Taipei, Taiwan said Saturday that it welcomed U.S. President Donald Trump's signing of the Taiwan Travel Act and expressed gratitude to support for Taipei from Washington, while vowing to strengthen ties with the U.S.
Presidential Office spokesman Sidney Lin (???) said Taiwan is grateful to Trump for signing the Taiwan Travel Act, and "we (the Taiwan government) will work closely with the U.S. executive branch to make the bilateral ties stronger than ever."
Lin said the United States is a close ally of Taiwan, and Taipei sincerely thanks Washington's adamant support for its development, so as part of the global society, Taiwan is determined to continue its efforts to strengthen stability and peace in the region.
On Friday, Trump signed the Taiwan Travel Act, which aims to allow high level visits between Taiwan and U.S. government officials. The Act went into effect on the same day. Trump signed the Act even though China has repeatedly voiced opposition against the legislation.
The act says it allows "officials at all levels of the United States Government, including Cabinet-level national security officials, general officers, and other executive branch officials, to travel to Taiwan to meet their Taiwanese counterparts."
The act also allows "high-level officials of Taiwan to enter the United States, under conditions which demonstrate appropriate respect for the dignity of such officials, and to meet with officials of the United States, including officials from the Department of State and the Department of Defense and other Cabinet agencies."
Trump's signing of the act after the bill, introduced by Steve Chabot, a Republican representative of Ohio, cleared the U.S. House of Representatives and Senate in January and February, respectively.
While many in Taiwan have hailed the passage of the act as a breakthrough in Taiwan-U.S. relations, veteran diplomats cautioned that the legislation merely expresses "the sense of Congress" and is not legally binding to the executive branch.
In response to the U.S. President's move to sign the act into law, Taiwan's Ministry of Foreign Affairs (MOFA) said in a statement that after Trump took office in 2017, his administration has repeatedly sent delegations headed by senior government officials to Taiwan to participate in a wide range of affairs such as commercial, cultural and education exchanges.

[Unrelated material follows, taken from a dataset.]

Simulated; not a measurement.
{"formula": "Cs2KBO3", "space_group": "C2", "property": "effective masses", "method": {"name": "r²SCAN without spin–orbit coupling or phonons, as the bare bands' conductivity masses, averaged over each edge's carriers at 300 K", "program": "The DFT code and BoltzTraP2 26.3.1", "known_error": "We have no test on bands as narrow as its holes', whose masses depend strongly on the functional, and whose real carriers often hop as small polarons, while in our tests the electrons' masses of 12 semiconductors were 8% off HSE06's."}, "notes": ["A carrier's mass is the harmonic mean over directions.", "The distance to the next band is the least at one k-point, among the states within 0.1 eV of the edge.", "A density-of-states mass gives the effective density of states at 300 K, and can lie under the conductivity mass where a band isn't parabolic.", "The remaining notes are on the crystal's structure and ground state.", "The gap in r²SCAN is typically 20 to 30% too narrow, by our tests."], "values": {"electron_mass_mₑ": 0.53, "electron_masses_by_direction_mₑ": {"at 2° from the normal to the bc plane": 0.49, "along b": 0.53, "at 2° from c": 0.59}, "electron_density_of_states_mass_mₑ": 0.52, "effective_density_of_conduction_states_at_300_K_per_cm3": 9.4e+18, "conduction_bottom_at": "Γ", "distance_to_the_next_conduction_band_eV": 1.28, "hole_mass_mₑ": 22, "hole_masses_by_direction_mₑ": {"at 4° from c": 15, "along b": 27, "at 4° from the normal to the bc plane": 30}, "hole_density_of_states_mass_mₑ": 12, "effective_density_of_valence_states_at_300_K_per_cm3": 1.1e+21, "valence_top_at": "Γ", "distance_to_the_next_valence_band_eV": 0.0}, "structure": {"cell": {"a": 10.491, "b": 7.115, "c": 8.099, "beta": 101.94}, "sites": [["Cs", "2a", 0, 0, 0], ["Cs", "2b", 0, 0.338, 0.5], ["Cs", "4c", 0.1753, 0.8145, 0.6287], ["K", "4c", 0.1326, 0.4947, 0.9313], ["B", "4c", 0.2052, 0.7378, 0.2405], ["O", "4c", 0.096, 0.6286, 0.2478], ["O", "4c", 0.1961, 0.1642, 0.8328], ["O", "4c", 0.2177, 0.9211, 0.3018]], "relaxed_in": "r²SCAN", "starting_structure": "a calculated one from the Open Quantum Materials Database"}, "ground_state": {"method": "r²SCAN", "program": "dft", "energy_above_hull_meV_per_atom": 18, "magnetic_order": "none"}, "run_times": {"this_property": ["r²SCAN single point with band energies, 5 runs (14 atoms, 36 k-points): from 9 s (bands at 113 k-points) to 32 s (bands at 320 k-points) on 16 vCPUs, summing to 88 s.", "BoltzTraP2, band interpolation and Boltzmann transport (14 atoms, 3 bands, 293 irreducible k-points): 3 s on 4 vCPUs (AMD EPYC).", "Together these used 24 vCPU-minutes."]}}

In addition, both Taipei and Washington have seen their ties running deeper than ever after raising their efforts in participating in the Global Cooperation and Training Framework (GCTF), which was established in June 2015 to support bilateral cooperation in international public health, humanitarian assistance and other global issues, the MOFA added.
The MOFA said Taiwan and the U.S. are expected to take advantage of the already existing mutual trust and reciprocity between them to further strengthen bilateral ties, while keeping close contact with each other after the Taiwan Travel Act goes into effect.
At present, senior U.S. government officials rarely visit Taiwan because of Washington's formal ties with China and lack of official relations with Taipei.
When Gina McCarthy, then-administrator of the U.S. Environmental Protection Agency, traveled to Taiwan in 2014, she was the first U.S. Cabinet-level official to visit the island in 14 years. No other official of that level has visited since.
The U.S. has repeatedly affirmed its commitment to providing defensive weapons to Taiwan under the Taiwan Relations Act, which was enacted on April 10, 1979 after Washington shifted its recognition to Beijing from Taipei.